By Ellen McGirt
Updated: September 25, 2018 3:42 PM ET

“It is time for justice. Mr. Cosby, this has all circled back to you. The time has come.”

These were the words from Montgomery County Judge Steven O’Neill, passing judgment on America’s Dad.

Eighty-one-year-old William Henry Cosby, Sr. was sentenced on Tuesday to three to 10 years behind bars for drugging and sexually assaulting Andrea Constandt in 2004. Constandt was working as the director of operations at Temple University’s women’s basketball team when she met the famous alumnae. She alleged that he drugged and molested her during a meeting in his home. The judge quoted from her testimony that Cosby took her “beautiful, young spirit and crushed it.”

It has been a mind-numbing fall from grace for the former star, a now convicted predator who had long been hiding in plain sight. I imagine that it is a bittersweet moment for his dozens of other alleged victims.

He will now become the first celebrity of the #MeToo era to be sent to prison.

While beloved by mainstream audiences, black ones long held an ambivalent view of the comedian.
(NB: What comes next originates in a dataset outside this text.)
According to ML-r2SCAN, MgGa3Cu6Rh2Au6 (C2) has an ε_2 at 5 eV excluding the intraband (Drude) term of 6.38. At the ML-r2SCAN level, C1 Ga5 Si3 (P6₃/mcm, no. 193) shows an ε_2 at 5 eV excluding the intraband (Drude) term of 7.82. According to ML-r2SCAN, Fe3 Pd1 Ru3 Zn6 (Cm, no. 8) has an ε_2 at 5 eV excluding the intraband (Drude) term of 7.33. At the ML-r2SCAN level, ScLaGa2 (Cmcm) shows an ε_2 at 5 eV excluding the intraband (Drude) term of 8.9. At the ML-r2SCAN level, Al1 Ba1 Ge1 (P6₃/mmc, no. 194) shows an ε_2 at 5 eV excluding the intraband (Drude) term of 7.00. At the ML-r2SCAN level, Fe4 La5 Sc1 (P4/mmm, no. 123) shows an ε_2 at 5 eV excluding the intraband (Drude) term of 5.47. At the ML-r2SCAN level, Ba1 La5 (P6̄2m, no. 189) shows an ε_2 at 5 eV excluding the intraband (Drude) term of 2.47. According to ML-r2SCAN, Ag3 As1 Ca2 Ge4 (P4̄m2, no. 115) has an ε_2 at 5 eV excluding the intraband (Drude) term of 6.33. At the ML-r2SCAN level, Cu9Pd3Rh4 (R3) shows an ε_2 at 5 eV excluding the intraband (Drude) term of 5.58. According to ML-r2SCAN, Ba2CuGa3Ag4 (P-4m2) has an ε_2 at 5 eV excluding the intraband (Drude) term of 4.78. According to ML-r2SCAN, Ag1 In1 Ir1 V1 (F4̄3m, no. 216) has an ε_2 at 5 eV excluding the intraband (Drude) term of 8.5. According to ML-r2SCAN+rVV10, Al2TeSe (I41/amd) has an ε_2 at 5 eV excluding the intraband (Drude) term of 8.8. According to ML-r2SCAN, Ca6 Ge4 Pd3 Si2 (Imm2, no. 44) has an ε_2 at 5 eV excluding the intraband (Drude) term of 6.40. According to ML-r2SCAN, YbCr6Os3Se2S12 (P2/m) has an ε_2 at 5 eV excluding the intraband (Drude) term of 8.7. At the ML-r2SCAN level, ScZn3 (Pnma) shows an ε_2 at 5 eV excluding the intraband (Drude) term of 8.6. At the ML-r2SCAN level, Ga3 Ir1 (P6₃/mmc, no. 194) shows an ε_2 at 5 eV excluding the intraband (Drude) term of 14.3. According to ML-r2SCAN, Nb1 Sc1 Zr14 (Amm2, no. 38) has an ε_2 at 5 eV excluding the intraband (Drude) term of 7.51. At the ML-r2SCAN level, Ag5 Pd8 (I4̄3m, no. 217) shows an ε_2 at 5 eV excluding the intraband (Drude) term of 4.82. According to ML-r2SCAN+rVV10, K2Zr10Ag5Te15 (Cmm2) has an ε_2 at 5 eV excluding the intraband (Drude) term of 9.5. According to ML-r2SCAN, C2 Ga1 Rh4 Sb1 (P6̄m2, no. 187) has an ε_2 at 5 eV excluding the intraband (Drude) term of 10.5. At the ML-r2SCAN level, La14HfPt (Amm2) shows an ε_2 at 5 eV excluding the intraband (Drude) term of 3.92. According to ML-r2SCAN, Mo4 Pd1 Ta5 (P4/mmm, no. 123) has an ε_2 at 5 eV excluding the intraband (Drude) term of 17.7. At the ML-r2SCAN level, Al3 Au4 La2 Pd1 (P4̄m2, no. 115) shows an ε_2 at 5 eV excluding the intraband (Drude) term of 7.40. According to ML-r2SCAN, Rh1 Si1 Tb1 (P6̄2m, no. 189) has an ε_2 at 5 eV excluding the intraband (Drude) term of 8.7. According to ML-r2SCAN, Co1 P1 Pd1 (P4/nmm, no. 129) has an ε_2 at 5 eV excluding the intraband (Drude) term of 8.5. According to ML-r2SCAN, Ag2 Mg4 Zn1 (R3̄m, no. 166) has an ε_2 at 5 eV excluding the intraband (Drude) term of 1.61. According to ML-r2SCAN, Nb2Ti3Si4 (P-4m2) has an ε_2 at 5 eV excluding the intraband (Drude) term of 11.9. According to ML-r2SCAN, Ir1 P1 Sr1 (P2₁3, no. 198) has an ε_2 at 5 eV excluding the intraband (Drude) term of 5.15. According to ML-r2SCAN, Ag4 Ba1 Zn2 (I4/mmm, no. 139) has an ε_2 at 5 eV excluding the intraband (Drude) term of 4.02. According to ML-r2SCAN+rVV10, Ca6PtSb2 (P-62m) has an ε_2 at 5 eV excluding the intraband (Drude) term of 6.57. According to ML-r2SCAN, MgAuH (F-43m) has an ε_2 at 5 eV excluding the intraband (Drude) term of 3.72. At the ML-r2SCAN level, Ba2 In1 Rh3 Sn4 (P4̄m2, no. 115) shows an ε_2 at 5 eV excluding the intraband (Drude) term of 6.93.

The Los Angeles Times’s Greg Braxton broke down the binary during Cosby’s first trial, in June, 2017.

During the latter stages of his five-decades-long career, the entertainer has had a love-hate relationship with black America, where he is regarded as:

(a) A beloved, heroic figure who broke down several barriers as an artist, educator, philanthropist and creator of “The Cosby Show,” which revolutionized television with its portrait of an affluent, educated black family.

And/or:

(b) An outspoken scold who chastised poorer blacks on issues ranging from bad grammar to the squandering of opportunities provided by the civil rights movement.

If you’re curious, I was mostly Team B.

But either way, the news still has the power to shock. Justice delayed became justice delivered, a hopeful sign for a society that has yet to fully wrestle with the contours of predatory behavior from powerful men. With many trials yet to come, a little hope can come in handy.